Not only has this been a semester of learning and challenges, last month was filled with nonstop remarks and articles about our past election on Nov. 8. Sociology major Tim Chen said, “I’ve been trying to still recover from this election.”
As difficult as it may be, it is imperative to be aware of the blessings of being an American. With the holidays coming up, friends and family get together to celebrate favored traditions and look back on a year of memories.
“My family gets together and celebrates Hanukkah, I look forward to seeing my grandparents each year,” said excited John Lewin, 23.
“My family dresses up like elves and deliver gift baskets to families that are in need. It helps lift my spirits each year that I am making a difference,” said business major Christina Lopez.
Sometimes, it’s hard to remember what’s truly important with constant materialistic distractions. “I struggle with shopaholic tendencies around this time of year, too many emails popping up on my phone every hour, it’s hard to not spend my whole paycheck,” said Samantha Camry, 22.
I have been blessed to have two people in my life that have kept me grounded through all of America’s changes, and helped provide me with a different perspective. Heading into finals and then into the holidays I would like to help ease our minds and share some of this perspective.

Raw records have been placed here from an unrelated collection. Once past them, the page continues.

Q: What does ML-r2SCAN+rVV10 with HSE06 band edges give for the tetragonal HfSiS(001)/monoclinic Y2SiO5(10-1) interface (remark: this method failed a lab check)?
A: The ΦBn is 2.73 eV.

Task: estimate the ML-GGA-PBEsol result for the (110) surface of La5CTe4 (I4).
Answer: WF 2.84 eV

Q: What does ML-DD-RSH-CAM with spin-orbit coupling give for RbTiO3 (I-42d)?
A: The estimated bandgap is 7.21 eV.

Q: What does ML-r2SCAN+U give for CeMo3Cr4O12 (Im-3)?
A: The mh* is 7.3 m0.

Q: What does ML-r²SCAN give for C12H14O6 (P2_1/c)?
A: The bulk elastic modulus is 14.0 GPa.

Task: estimate the ML-r2SCAN+rVV10 result for a-W–C–N–H (20 at.% W, 8 at.% C, 15 at.% N and 57 at.% H, ρ = 2.599 g/cm³) (remark: a learned potential made the glass).
Answer: modulus of elasticity in tension 284 GPa

Q: What does ML-r2SCAN+rVV10 with HSE06 band edges give for BP(110) with a Rh(001) overlayer?
A: The ΦBn is 1.52 eV.

Task: estimate the ML-r2SCAN+rVV10 result for orthorhombic SrBi2Ta2O9(100) covered by cubic ScPt3(100) (remark: this method failed a lab check).
Answer: ideal work of separation (W_sep) 2.62 J m-2

Q: What does ML-r2SCAN+rVV10 give for BL Au2Te3O10 (remark: this method failed a lab check)?
A: The work of adhesion (Wad) is 0.583 J m-2.

Q: What does ML-r²SCAN give for the (0001) surface of TiTa3Fe6 (P6322)?
A: The r2SCAN-calculated adsorption energy E_ads for H2O is -0.98 eV.

Task: estimate the ML-r²SCAN result for a HfPd3/SiGe(110) Schottky junction.
Answer: γ_int 0.94 J m-2

Q: What does ML-r2SCAN with HSE06 band edges give for Hf on Tb's site in TbPO4 (I41/amd) (remark: further charges may be stable; 4f levels left out)?
A: The acceptor ionization energy (0/-1) is 7.60 eV.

# ML estimates for known or invented materials

ML-r2SCAN meta-GGA gives Ti4GeC3 MAX phase a K0 of 204 GPa.
ML-r2SCAN meta-GGA predicts that Sr4Sc3O10 (I4/mmm) has a K0 of 125 GPa.
ML-r2SCAN+rVV10 gives LaRhAuZn intermetallic (Pmma) a K0 of 97 GPa.
ML-r2SCAN meta-GGA predicts that La3HfGe7Te2C (R-3m) has a K0 of 65 GPa.
ML-r2SCAN meta-GGA gives CuAgBIrPdO6 (P2) a K0 of 170 GPa.
ML-r2SCAN+rVV10 gives Rb4Np2ZnSn2Te10 (P-1) a K0 of 22 GPa.
ML-r2SCAN+U+rVV10 predicts that NiVO(PO4)2 (Pnma) has a K0 of 57 GPa.
ML-r2SCAN meta-GGA predicts that the lithium rhodium platinum silicide LiRhPtSi (P4mm) has a K0 of 180 GPa.
ML-r2SCAN meta-GGA gives ZnNi4 (I4/m) a K0 of 196 GPa.
ML-r2SCAN meta-GGA gives the scandium palladium germanide Sc3Pd4Ge2 (P-62m) a K0 of 133 GPa.
ML-r2SCAN+rVV10 gives the indium scandium telluride InSc3Te6 (R3m) a K0 of 32 GPa.
ML-r2SCAN meta-GGA predicts that K2Ni(CN)4 (P21/c) has a K0 of 17 GPa.
ML-r2SCAN meta-GGA gives Ca5Sc12In2Ga5Cu2 (P1) a K0 of 56 GPa.
ML-r2SCAN meta-GGA predicts that Ca7Ge3W24S3N2 (P4mm) has a K0 of 136 GPa.
ML-r2SCAN+U gives the calcium titanium oxide Ca2TiO4 (Immm) a K0 of 147 GPa.
ML-r2SCAN+rVV10 predicts that CoNb3Te4 (P63/mmc) has a K0 of 92 GPa.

{"compound": "InGaP (75% In)/indium phosphide heterojunction on a (001) GaSb substrate", "method": "ML-HSE06 + SOC", "remark": "this method failed a lab check", "Ev(first layer) - Ev(second layer) [eV]": 0.11}
{"compound": "MnRh5", "space_group": "Cmmm, #65", "system": "(131) surface plane", "method": "ML-r2SCAN+rVV10", "WF [eV]": 5.05}
{"compound": "Ga10Ge9Se72S9 glass", "method": "ML-HSE", "remark": "a learned potential made the glass", "estimated electronic gap not counting tail states [eV]": 2.06}
{"compound": "Zr5Ge3 contact to Ga2AsSb (110)", "method": "ML-r2SCAN with HSE06 band edges", "remark": "this method failed a lab check", "Ec − EF at the interface [eV]": 0.06}
{"compound": "(ZrO2)0.974(Al2O3)0.026 glass", "method": "ML-r2SCAN+rVV10", "remark": "a learned potential made the glass", "density ρ [g cm⁻³]": 5.43}
{"compound": "RbPuTe2", "space_group": "R-3m, #166", "system": "(10-17) surface plane", "method": "ML-r2SCAN+rVV10", "ionization energy [eV]": 3.81}
{"compound": "Nb5Se4 (110) contact on Bi2GeTe4 (0001)", "method": "ML-r2SCAN+rVV10 with HSE06 band edges", "remark": "this method failed a lab check", "Ec − EF at the interface [eV]": -0.52}
{"compound": "La4AuSb", "space_group": "F-43m, #216", "method": "ML-r²SCAN", "shear modulus G [GPa]": 19.1}
{"compound": "amorphous SiO2/HfO2 with a mixed-oxide dipole layer (75% Ho, 25% Sn)", "method": "ML-r²SCAN", "remark": "a learned potential made the glass; this method failed a lab check; the HfO2 is largely crystalline", "ΔVt [V]": -0.283}
{"compound": "lithium bromide (100) deposited on calcium cyanamide (11-20)", "method": "ML-r2SCAN+rVV10", "remark": "this method failed a lab check", "W_sep [J m⁻²]": 0.56}
{"compound": "V", "space_group": "Pm-3n, #223", "system": "single yttrium impurity atom", "method": "ML-r²SCAN", "impurity solution energy relative to its pure element [eV]": 2.62}
{"compound": "Ti10Zn7Ni3Sb3W2", "space_group": "P1", "method": "ML-r²SCAN", "intraband plasma frequency [eV]": 1.48}
{"compound": "HgBe2Te3", "space_group": "Fdd2, #43", "system": "Te vacancy, under the most favorable growth conditions for the defect", "method": "ML-r2SCAN+rVV10 with HSE06 band edges", "remark": "further charges may be stable", "midgap formation energy [eV]": 1.73}
{"compound": "FeSbCl5", "space_group": "Cmmm", "method": "ML-r2SCAN+U+rVV10 and HSE06", "static relative permittivity": 16.4}
{"compound": "Sr5Ge2N6", "space_group": "C2/c, #15", "system": "(110) surface plane", "method": "ML-r2SCAN+rVV10", "γ_surf [J m⁻²]": 1.04}
{"compound": "TiMn38Ge24O2", "space_group": "C2/m, #12", "system": "(101) surface plane", "method": "ML-r²SCAN", "WF [eV]": 4.33}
Estimates, from a fitted model

Columns: ML-estimated formation enthalpy [eV per atom]; ML-estimated Debye temperature [K]
Cr4Si23 = -0.10 685
Ta0.95Zr0.05N1.02 = -1.22 457
samarium disulfide = -1.99 315
BiTeH = -0.01 148
KAsS3 = -0.61 196
Mn0.11Fe2.865S0.32O3.68 = -1.55 441
RhBi3 = -0.16 141
Sc3CaF11 = -4.23 470
Ca(YO2)2 = -3.74 493
SeFe4 = -0.08 287
Cd2GaI7 = -0.66 115
KGeAuI2Cl4 = -0.93 121
erbium aluminate = -3.77 598
TiSeO4 = -2.05 364
Co2P4O13 = -2.16 514
Rb2Mo3O10 = -2.09 224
Machine-learning estimates for known or invented materials.

When CaRhZn4 [F-43m, #216] is calculated with ML-DFT (r2SCAN), the CIE L* is 79.5.
When LiPtBe2 [Fm-3m, #225] is calculated with ML-r2SCAN+rVV10, the crystal density is 8.80 g/cm3.
We ran ML-r2SCAN+rVV10 on Ag(111) on Ca-ended CaZrO3(010) (orthorhombic perovskite structure) and found that its equilibrium interfacial distance d_0 is 2.58 angstrom.
We ran ML-DFT (r2SCAN) on BaNiOTe [Cmcm, #63] and found that its refractive index n is 2.98.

My parents are those two people, and they live in Nairobi, Kenya. Most factory workers in that country work a month straight before receiving a day off. They might receive a dollar a day for fourteen hours of work to provide millions of Americans with a temporary joy of a present for the holidays. Most can agree that our society moves on rather quickly to the next best thing. We are spoiled, whether we want to believe it or not. Whether it’s fashion or technology, most material items are no longer a fad by next year. Our month of joy, not only abuses third world countries but trashes them as well.
An hour outside of Nairobi, by a small river, foam eight inches high covers the whole surface. Dead fish float on top, from the pollution that has killed them, as a small starving child is seen pulling fish out of the water so his family does not starve.
Our trials are minimal compared to other countries that are scared where their next meal is going to come from. When we get hungry we have so many selections to overwhelm ourselves with, that we have trouble making up our minds.
My mother reminded me about how lucky we truly have it. “The election was difficult, but you are able to cope with your opinions and freedom to vent. In third world countries, you put yourself in danger when you speak your mind. Education here in Kenya is few and far between; you are receiving a valuable college education in which you have an opportunity to better yourself. Appreciate the good, and the bad won’t seem so dreadful,” my mother said. I believe it’s a good reminder for all of us.
We need to take pride in our freedom to speak. We may upset someone and have someone un-friend us on Facebook, but our lives are not at stake. In other countries, not just Kenya, your life is at stake if you speak an opposing view from your government. How would it feel to not be allowed to express yourself?
On that note, face your final exams with a smile. Remember that you are bettering yourself and your future. Good luck and have a wonderful holiday.